The GI Bill folks weren't the down fall of the Universities though - it was the 'egalitarian invasion' of the 60s, not the 'earned it by service' 'invasion' of the late 40s....

Look at the history - the decline in academic standards wasn't brought on by the veterans - it was brought on by their descendants - thinking perhaps that since dad had gown to school, they had a 'familial right' to also attend...

Quote:
Originally Posted by chas

The newcomers may have an adequate IQ, but they have no manners.
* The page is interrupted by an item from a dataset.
Calculations on La2Cu3Si3 (Amm2) with r2SCAN (remark: metallic, and in good metals electrons carry most of the heat) yield a K/μ of 1.65, a longitudinal wave speed cL of 5.44 km/s, a transverse speed of sound of 3.15 km/s, a Debye sound velocity vD of 3.50 km/s, a Debye characteristic temperature of 393 K and a minimum phonon thermal conductivity of 0.93 W/m-K.

Calculations on KBiF6 (#206) with r2SCAN yield a K/μ of 2.29, a longitudinal wave speed cL of 2.54 km/s, a transverse speed of sound of 1.33 km/s, a Debye sound velocity vD of 1.49 km/s, a Debye characteristic temperature of 172 K and a minimum phonon thermal conductivity of 0.43 W/m-K.

Calculations on Sc2Pt4GaAl (#164) with r2SCAN (remark: metallic, and in good metals electrons carry most of the heat) yield a K/μ of 3.56, a longitudinal wave speed cL of 4.38 km/s, a transverse speed of sound of 1.98 km/s, a Debye sound velocity vD of 2.23 km/s, a Debye characteristic temperature of 258 K and a minimum phonon thermal conductivity of 0.70 W/m-K.

With r2SCAN, we obtain for CaFeNiP2 (#119) (remark: metallic, and in good metals electrons carry most of the heat) a K/μ of 1.10, a longitudinal wave speed cL of 5.57 km/s, a transverse speed of sound of 3.57 km/s, a Debye sound velocity vD of 3.92 km/s, a Debye characteristic temperature of 475 K and a minimum phonon thermal conductivity of 1.2 W/m-K.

Meritocracy has destroyed higher education.

No Chas, it wasn't the GI bill men that did that.
It was the 'government education is my right by birth' children of the 60s.

Quote:
Originally Posted by chas


"The difference between education today... and what it was before... is to be measured in light years.  The future novelist Willa Cather's studies at the University of Nebraska in 1891 included three years of Greek, two years of Latin, Anglo-Saxon, Shakespeare and the Elizabethans, Robert Browning and the nineteenth century authors, French literary classics, one year of German, history, philosophy, rhetoric, journalism, chemistry, and mathematics."--Robert Bork in Slouching Towards Gomorrah.

You're rather handily glossing over 100 years worth of decay and placing the blame on the meritorious veterans, instead of where it belongs - their brats.